Digital systems can reduce costs by around 20%, which could spell the difference between financial success and failure in construction, an industry that has tight margins.

Improved accountability

Having a clear digital paper trail, covering all aspects of your business and projects, offers you maximum reassurance and protection in the event of any incident or accident.

Improved accuracy and efficiency

You can avoid wasting time by ‘designing out’ potential mistakes.

Automate key aspects of processing transactions

This can include the likes of scanning and recognition of barcodes on delivery dockets to ensure transactions are married up appropriately in the system.

By creating rules, you can stop any transaction being authorized without the correct process being followed.

By streamlining routine transactions such as purchase orders, your system will quickly pay for itself.

Create a flexible workforce to support growth

By shifting to a digital system, you can maximize the flexibility of your workforce.

For example, you can fulfill increases in work without having to recruit new people.

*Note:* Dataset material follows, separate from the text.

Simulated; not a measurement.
{"formula": "Ga2Se2S", "space_group": "Cc", "property": "band gap", "method": {"name": "HSE06, without phonons or spin–orbit coupling, but for the values that name the coupling", "program": "dft", "known_error": "In our tests on 150 semiconductors to which it gave 1 to 4 eV, HSE06 missed the measured gap by 0.3 eV on average, and was up to about 1 eV too narrow in ionic ones."}, "values": {"band_gap_eV": 2.6, "gap_type": "direct", "valence_top_at": "Γ", "conduction_bottom_at": "Γ", "least_direct_gap_eV": 2.6, "band_gap_with_spin_orbit_eV": 2.58}, "structure": {"cell": {"a": 11.625, "b": 6.636, "c": 7.375, "beta": 120.89}, "sites": [["Ga", "4a", 0, 0.0615, 0], ["Ga", "4a", 0.1574, 0.3972, 0.4925], ["Se", "4a", 0.0217, 0.4161, 0.1071], ["Se", "4a", 0.3595, 0.3997, 0.1147], ["S", "4a", 0.1965, 0.0894, 0.6265]], "relaxed_in": "r²SCAN", "starting_structure": "a calculated one from the Open Quantum Materials Database"}, "ground_state": {"method": "r²SCAN", "program": "dft", "energy_above_hull_meV_per_atom": 4, "band_gap_eV": 2.04, "magnetic_order": "none"}, "notes_on_the_results": {"notes": ["The gap with spin–orbit coupling is HSE06's, less the 0.02 eV that the coupling takes from the gap in r²SCAN on this structure."]}, "run_times": {"this_property": ["HSE06 single point with band energies (10 atoms, 36 k-points, bands at 5 k-points): 30 s on 16 vCPUs (AMD EPYC).", "r²SCAN+SOC single point with band energies (10 atoms, 36 k-points, with a search for the band edges over many further k-points): 45 s on 16 vCPUs (AMD EPYC).", "Together these used 20 vCPU-minutes.", "Of these, the runs added for a study of the band edges with spin–orbit coupling (methods run: r²SCAN+SOC) used 12 vCPU-minutes.", "A calculation may also rest on runs that weren't added for it."]}}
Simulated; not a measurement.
{"formula": "In2TeO6", "space_group": "P321", "property": "vacancy", "of": {"defect": "In vacancy", "site": ["In", "3f", 0.7065, 0, 0.5], "charge": 0}, "method": {"name": "r²SCAN supercell, relaxed in a fixed cell", "program": "dft", "known_error": "In 25 pure metals the vacancy's energy was 0.3 eV from the measured one on average and up to 1.1 eV off, and five vacancies other than O's in compounds with a gap were 0.2 to 1.1 eV too low; no alloy or metallic compound was checked, and of magnetic compounds only two oxides, whose O vacancies were 0.3 and 0.9 eV too high."}, "notes": ["It is in a supercell of 81 atoms that repeats every 10.2 Å.", "In the compound the chemical potential of In is at most its element's, and wherever it is lower, the vacancy costs less by as much.", "Only the neutral defect was calculated, though in a crystal with a gap a charged one may cost less.", "An element's sites are numbered in the order in which the structure lists them.", "The values leave out spin–orbit coupling.", "The remaining notes are on the crystal's structure and ground state.", "The gap of an oxide of Zn, Cd, In or tetravalent Sn in r²SCAN is often half the real one."], "values": {"formation_energy_with_its_atom_put_in_its_element_eV": 10.14, "the_same_with_no_atom_moved_eV": 11.09, "element_as": "tetragonal In (space group I4/mmm)", "change_of_net_moment_muB": 1.0}, "structure": {"cell": {"a": 8.923, "c": 4.845}, "sites": [["In", "3e", 0.3698, 0, 0], ["In", "3f", 0.7065, 0, 0.5], ["Te", "1a", 0, 0, 0], ["Te", "2d", "1/3", "2/3", 0.4913], ["O", "6g", 0.0864, 0.2059, 0.2194], ["O", "6g", 0.1285, 0.5887, 0.2677], ["O", "6g", 0.2206, 0.46, 0.7148]], "relaxed_in": "r²SCAN", "starting_structure": "a calculated one from the Materials Project"}, "ground_state": {"method": "r²SCAN", "program": "dft", "energy_above_hull_meV_per_atom": 0, "magnetic_order": "none"}, "notes_on_the_results": {"notes": ["Of the sites that DFT relaxed, the cheapest is In2.", "Relaxing moves the nearest atoms: 6 O by between 0.46 Å inwards and 0.09 Å outwards. That counts only the distance from the site, and the whole move is up to 1.72 Å. The distances that shorten by 0.4 Å or more, to under 3.6 Å, are 1 O–O from 3.09 to 1.31 Å, 1 O–Te from 3.76 to 2.92 Å, 1 In–O from 4.82 to 3.21 Å, 1 In–O from 4.18 to 3.42 Å, 1 O–Te from 4.55 to 3.51 Å, 1 O–O from 3.27 to 2.49 Å and 3 more, which may include new bonds.", "The crystal's gap in r²SCAN is 2.05 eV, and the vacancy leaves 2.0 electrons in it, about 0.5 eV above the valence band. Further filled levels lie up to about 0.3 eV above the valence band.", "A learned potential (PET-OMat) gave DFT its first guesses. It also pushed the atoms around this vacancy to look for other minima, and the lowest that it reached in that way led DFT to a higher form. 14 further starting structures for DFT had a new bond between two of the vacancy's anions, or one anion moved into the empty site. One of the first kind gave the lowest form. Also relaxed: In2 from a starting structure with bonded anions, 0.05 eV higher (its largest move is O's 1.54 Å, its shortest new contact is O–O at 1.31 Å and its highest filled level lies about 0.6 eV above the valence band); In2 from a starting structure with bonded anions, 0.12 eV higher (its largest move is O's 0.87 Å and its shortest new contact is O–O at 1.31 Å); In2 from a pushed guess, 0.15 eV higher (its largest move is O's 1.05 Å, its shortest new contact is O–O at 1.29 Å and its highest filled level lies about 0.6 eV above the valence band); In1 from a pushed guess, 0.16 eV higher; In1 from a starting structure with bonded anions, 0.20 eV higher; In2 from a starting structure with an anion in the empty site, 0.23 eV higher; In2 from its first guess, 0.49 eV higher; In1 from a starting structure with an anion in the empty site, 0.51 eV higher; In1 from a starting structure with bonded anions, 0.57 eV higher; In1 from a starting structure with an anion in the empty site, 0.69 eV higher; In1 from its first guess, 0.72 eV higher; In2 from a starting structure with bonded anions, 0.81 eV higher; and 2 more.", "The remaining notes are on the crystal's structure and ground state.", "An estimate puts this formula's other structure higher. It rests on a stored DFT result in the DFT code's r²SCAN+rVV10, shifted by a fit to the scale of the DFT code's r²SCAN. Only the shift depends on a structure that a learned potential relaxed."]}, "run_times": {"this_property": ["The learned potential PET-OMat, relaxations of a supercell with a vacancy (80 atoms, 2 defect positions): 1.7 min on 16 vCPUs (Intel Xeon).", "r²SCAN relaxation in a fixed cell, 37 runs (2×2×2 k-mesh): from 36 s (80 atoms, 5 steps) to 4.5 min (80 atoms, spin-polarised, 21 steps) on 16 vCPUs (AMD EPYC), summing to 56 min.", "r²SCAN single point, 44 runs (80 atoms, spin-polarised): from 29 s (2×2×2 k-mesh) to 2.2 min (3×3×3 k-mesh) on 16 vCPUs (AMD EPYC), summing to 39 min.", "r²SCAN single point, 2 runs (27 atoms): 10 s (24 k-points) and 21 s (81 k-points) on 4 vCPUs.", "Together these used 26 vCPU-hours.", "Its runs, timed or not, include those on the perfect crystal, but not any shared ones behind its element's energy."]}}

In addition, you can free up your people to work on value-add activity such as bidding and developing brand proposition, instead of administration.

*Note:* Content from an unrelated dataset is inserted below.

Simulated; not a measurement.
{"formula": "PbTiO3", "space_group": "P4mm", "property": "a dopant's or impurity's charge states, levels and formation energy", "of": {"defect": "interstitial Ru"}, "series": ["Guests between the atoms in PbTiO3 (P4mm)", "Ru between the atoms in different crystals"], "results": {"r²SCAN": {"method": {"name": "r²SCAN supercell at one k-point, searched from several starting structures in PBEsol, corrected for its size, and set against HSE06's band edges, with the energies of the states that are stable or nearly so from a larger supercell of 115 atoms", "program": "VASP 6.6.1 for the supercells and the alignment of the band edges, and our DFT code for the host's permittivities, gap in HSE06 and competing phases, with our own scripts for the search, the relaxations and the size correction", "known_error": "As it's run here, against 10 measured levels of interstitials (all in Si or Ge), this method was 0.08 eV off on average, or 7% of the gap (18% at worst), where guessing mid-gap is 27% off. Any that it didn't find in the gap (2) count as at its edge. That passed our mark. As it's run here, against 33 measured levels of 4d and 5d metals on a site (21 in Si or Ge), this method was 0.18 eV off on average, or 14% of the gap (35% at worst), and mostly too high, where guessing mid-gap is 26% off. Any that it didn't find in the gap (5) count as at its edge. That passed our mark. The tests of the method as it's run here weren't blind: the calculation, and our rules for which values count, were refined after results on those cases had been seen, though nothing was fitted to them. Formation energies were checked only for 8 interstitial 3d metals in Si, and were 0.43 eV (16%) from measured ones on average, and mostly too low.", "formation_energies": "They are VASP's, all lowered by 0.10 eV, which is our DFT code's difference from it on single points at a charge of +1, each with its own elements. That is because VASP's PAW files here are lighter. At a charge of +4 the shifted energy still lies about 0.13 eV above our DFT code's."}, "values": {"host_band_gap_in_HSE06_eV": 3.06, "stable_charges": [4, 3, 2, 1, 0], "further_charges_may_be_stable": true, "transition_levels": [{"charges": "+4/+3", "above_valence_band_eV": 0.71, "below_conduction_band_eV": 2.35}, {"charges": "+3/+2", "above_valence_band_eV": 0.94, "below_conduction_band_eV": 2.12}, {"charges": "+2/+1", "above_valence_band_eV": 1.26, "below_conduction_band_eV": 1.8}, {"charges": "+1/0", "above_valence_band_eV":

Areas you can streamline using mobile and electronic data

Digitalization enables you to get the right information to the right people at the right time. It can result in you making efficiencies across the entire business, covering:

  • Estimating: Use online tools instead of sharing paper spreadsheets to increase inefficiency.
  • Financial documents: Streamline processes through the whole lifecycle – from requisitions to payment received – using tools such as barcode scanners, uploaded photos of delivery dockets and automation technology married together in a single system. And you can consolidate multiple documents into a scanned invoice to save time.
  • Work in Progress (WIP) inquiries/reports: Quickly summarize sophisticated data into simple reports.
  • Budget control: Get an instant understanding of budgets and costs for sites, projects, or phases whenever you need it.
  • Processes: Speed up processing by implementing clear procedures and rules for all workers, including mobile staff. Delegate administration to known individuals. Control approvals and sign offs.
  • HR: Manage holidays, training records, certificates, disciplinary procedures with ease.
  • Health, safety, environment, quality: Keep robust and reliable records relating to certifications, accreditations, site issues, and near-misses.
  • Financial reports: Provide key data and insight for the management team with a few clicks.

Seven steps to mobilize digital data

Digital transformation marks a major shift for medium-size construction companies. It’s sensible to adopt a realistic and phased approach.

Here are seven steps for your firm to take in order to mobilize digital data.

1. Set up a project team

Get representation from all departments and functions likely to be impacted by a shift to digital. This will maximize expertise and engagement.

2. Get feedback

Encourage people to make suggestions, to maximize engagement and support.

3. Review the data you have

Do you actually need to collect all of this information? Does this data need to be inputted into a new system, or can it be removed completely?

Take the time to review what you have.

4. Map processes

Review whether your processes cover all workers, including mobile teams. Scope what you are trying to achieve and, if necessary, create new processes aligned to these objectives.

Streamline stages wherever you can.

5. Draw a line under selected paper processes

Communicate with your teams any deadlines when paper processes will end and new systems will start, so everyone is prepared.

6. Work in phases

Don’t try to change everything at once or you risk being overwhelmed and replacing one form of administration with another.

Start by digitalizing one or two processes and build the system over time.

7. Ask for help

Don’t be afraid to ask for support from a specialist to tailor solutions to meet your needs.

Final thoughts

There’s no doubt that digitalizing your business can be a challenge.

But if your construction firm can rise to it and tackle it head on, you’ll be rewarded with reduced time, effort and cost associated with manual processes, resulting in a renewed focus on growth.